Which is why we find the recent decision of the Undergraduate Council (UC) to spend $1,000 on a 21st century Rube Goldberg machine to accomplish the same feat perplexing, especially in light of its record of questionable spending decisions.
At its most recent meeting, the UC voted to pay for the development of a new Web site, called UC Rides, that will match up Logan-bound students with others who would like to share cabs with them at any given time. According to the proposal discussed at Sunday’s meeting, UC Rides, developed by Goose Networks, “will create an innovative commuting solution that combines a web-based interface, mobile phones, and advanced mapping algorithms to pair users in ridesharing arrangements.” Cutting through the marketing doublespeak, the new site will match students based on the proximity of the Houses they live in as well as what terminal they will be traveling from or to, in order to make it easier to share a cab.
Essentially, the UC is spending $1,000 of students’ termbill money (more if it decides to renew the service beyond the current two-and-a-half month contract) on a website that House lists, or a cheaply developed message board, could do just as well. Furthermore, the new Web site will face a considerable activation energy barrier to its success—the number of users will have to reach a dauntingly large critical mass before the site becomes a worthwhile investment. And the UC’s track record with events whose success depends on active student participation has not been the best.
For a number of years, the vast majority of students have managed to get to the airport without a problem. Those who are unable to take the T (at a fraction of the cost of sharing a cab) due to the timing of their flight, or who are simply uninterested, have simply turned to friends or e-mail lists and sought fellow taxi-takers there. While fancy new Web sites and advanced mapping algorithms are lovely, they are, in the case of UC Rides, completely unnecessary and foolish expenditures of UC money.

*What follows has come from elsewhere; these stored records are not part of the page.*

Compound	Space group	Method	Remark	Highest-frequency Γ mode without LO–TO splitting [cm^-1]
SrCu4Ge2	I4/mcm	ML-r²SCAN	without LO-TO splitting	242
Mg₂Cu(PO₄)₂	C2/m	ML-r²SCAN	without LO-TO splitting	1138
As2SO6	P21212	ML-r2SCAN+rVV10	without LO-TO splitting	1232
HfZr₂TiO₈	P2₁	ML-r²SCAN	without LO-TO splitting	783
Rb₃PSeS₃	R3c	ML-r2SCAN+rVV10	without LO-TO splitting	532
CaNiPdF₆	P4₂nm	ML-r2SCAN+U	without LO-TO splitting	508
BaBiO2(NO3)	Cm	ML-r²SCAN	without LO-TO splitting	1448
Fe₃Cr	P4/mmm	ML-r²SCAN	without LO-TO splitting	307
Sr₂ZrO₄	Pbam	ML-PBE0	without LO-TO splitting	621
NaNdRe₂PdO₁₀	R-3m	ML-r²SCAN	without LO-TO splitting	969
PdO3	P321	ML-r²SCAN	without LO-TO splitting	845
SrGaGeBr	P3m1	ML-r²SCAN	without LO-TO splitting	232
CaY₆SbS₇	Cmcm	ML-r²SCAN	without LO-TO splitting	318
Ca₂Ta₃Zn₄N₉	P6₃mc	ML-r²SCAN	without LO-TO splitting	895
Sr₂Tl₆Bi₄S₁₁	Cmc2₁	ML-r2SCAN+rVV10	without LO-TO splitting	289
Er₃Co₃O₄F₁₀	I-4	ML-r²SCAN	without LO-TO splitting	705
LaGaWO₆	P2₁/c	ML-PBE0	without LO-TO splitting	889
La₂LuSe₃	P-3m1	ML-r²SCAN	without LO-TO splitting	199
ScNbNi₅Rh₂O₁₂	P222	ML-r2SCAN+U	without LO-TO splitting	715
Rb₃FeS₃	P2₁/c	ML-r2SCAN+rVV10	without LO-TO splitting	370
BaZnOTe	R3m	ML-r²SCAN	without LO-TO splitting	532
Na₃CrAs₂Pt₃S₆	Pca2₁	ML-r²SCAN	without LO-TO splitting	375
RuV₃O₉	C2/c	ML-r2SCAN+U	without LO-TO splitting	983
manganese orthoarsenate	I-4	ML-r2SCAN+U	without LO-TO splitting	847
LiYSe₂	Pmc2₁	ML-r2SCAN+rVV10	without LO-TO splitting	346
MgIn2SnP4	C2/m	ML-r2SCAN+rVV10	without LO-TO splitting	363
ZnSc₃Ga₅TiO₁₅	C2/m	ML-r²SCAN	without LO-TO splitting	776
MgCdSi₂As₄	I-4	ML-r²SCAN	without LO-TO splitting	394
Cu2Sb	I4/mmm	ML-r2SCAN+rVV10	without LO-TO splitting	199
C₁₈H₁₀Ca₂CuTi₁₄	P-1	ML-r2SCAN+rVV10	without LO-TO splitting	2339
Ba₃InRuWO₉	P6₃mc	ML-r²SCAN	without LO-TO splitting	816
CuMg4Zn12Be2AlTe20	I-4	ML-r2SCAN+rVV10	without LO-TO splitting	413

Rather than wasting $1,000 of its operations fund on something that clearly isn’t broken, the UC might instead have considered fixing something that is—updating the existing parts of its own uninspiring Web site. Or funding a worthy initiative that would benefit the entire undergraduate population, such as the recently-failed bill that would have provided newspapers to every dining hall. Or failing that, simply not spending the money at all, and instead transferring it to the student group grants fund, which historically runs out of money towards the end of the year. Dropping a grand on such bread-and-butter issues might not be as technologically fancy, but it would do far more for the student body.